OSU’s Chris Goldfinger Leads Worried Geologists
Chris Goldfinger is an Oregon State University earthquake expert who, on Monday, announced to The New Yorker that a giant Northwest earthquake is on the way, and voiced ardent opposition to the University’s plan to build a science center in Newport’s tsunami zone.
SCARE TACTICS NOT A LAST RESORT
Goldfinger recently limned a worst-case scenario for the Oregonian/OregonLive Monday, which depicted hundreds of terrified people evacuating the building after its being shaken to pieces by a magnitude 9 earthquake.
MISE EN SCENE
Goldfinger asks us to imagine survivors, some of them injured, others recently disabled or elderly, all of them trying to drive in the rain, trying to drag themselves through a mile of thick, liquified sandbar littered with active power lines, precisely when a 43-foot tsunami wave rips the Yaquina Bay Bridge apart, carrying large ships and a liquified-natural-gas tank as flying projectiles.
Goldfinger goes on: “Really nobody can calculate if or how many people would die in that building during the next tsunami…[i]t’s not possible to mitigate it to ensure that everybody would survive.”
Unfortunately, potential tsunami woes have thrown the best minds of OSU against each other in a no holds barred battle of intellect and will. So far it’s remained controlled and collegial.
Goldfinger’s “frenemies” in this debate are Oregon State engineers at large, who believe their designs for an expanded Hatfield Marine Science Center will not only pass peer review, but also produce a world-class demonstration of how buildings in tsunami zones are supposed to be built.
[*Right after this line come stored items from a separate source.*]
Simulation summary

## monoclinic Cs5AgF6 [C2/m, monoclinic]
HSE results
computed lowest direct bandgap: 4.97 eV
computed band gap with SOC: 4.91 eV

## cubic Sr2ZrTiO6 [Fm-3m, cubic]
HSE results
computed lowest direct bandgap: 3.99 eV
computed band gap with SOC: 3.97 eV

## rhombohedral CaNiF6 [R-3, rhombohedral]
HSE results
computed lowest direct bandgap: 4.46 eV
computed band gap with SOC: 4.40 eV

## n-decane (C10H22)
HSE results
computed lowest direct bandgap: 8.18 eV
computed band gap with SOC: 8.12 eV

## triclinic Fe(NO3)3·5H2O [P-1, triclinic]
HSE results
computed lowest direct bandgap: 3.40 eV

## triclinic C14H18Br2I2N2 [P-1, triclinic]
HSE results
computed lowest direct bandgap: 3.52 eV
computed band gap with SOC: 3.33 eV
computed smallest direct gap including spin–orbit coupling (SOC): 3.34 eV

## monoclinic Cs3Nd2HoTe6 [C2/m, monoclinic]
HSE results
remark: 4f levels left out
computed lowest direct bandgap: 2.45 eV
computed band gap with SOC: 1.59 eV
computed smallest direct gap including spin–orbit coupling (SOC): 2.33 eV

## monoclinic RhBiP [P21/c, monoclinic]
HSE results
computed lowest direct bandgap: 0.20 eV
computed band gap with SOC: 0.13 eV
computed smallest direct gap including spin–orbit coupling (SOC): 0.16 eV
Computed values

With HSE, we obtain for MnOs6Ga in P-6m2 a near-Fermi-level density of states (DOS, window half-width ≈ 0.2 eV) of 0.769 states/eV per atom. Calculations on Ti2Rh4Ni2B in I4/mmm (+1% uniaxial strain along [110]) with HSE yield a near-Fermi-level density of states (DOS, window half-width ≈ 0.2 eV) of 0.483 states/eV per atom, an E_strained − E_unstrained of 0.769 meV atom⁻¹ and a uniaxial stress σ (positive in tension) of 1.999 GPa. With MS-PBEl, we obtain for monoclinic Ta4Pd3Au in Pm a near-Fermi-level density of states (DOS, window half-width ≈ 0.2 eV) of 0.677 states/eV per atom. Calculations on trigonal Y3PdCd2 in P-3m1 with TM yield a near-Fermi-level density of states (DOS, window half-width ≈ 0.2 eV) of 0.631 states/eV per atom.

Put this way, it sounds less like a bad idea and more like a contradiction in terms. Goldfinger and his cadres agree that no level, amount, or new method of planning will prevent the inevitable catastrophe any building constructed in a tsunami zone is doomed to become. Goldfinger says the real struggle is in fact a cultural squabble between engineers and earthquake geologists.
debate GOES NATIONAL
Goldfinger modified his position after his featured interview in The New Yorker, adding that in addition to relocating the Science Center elsewhere, the existing OSU and National Oceanic and Atmospheric Administration buildings already in Newport’s South Beach should be moved, too.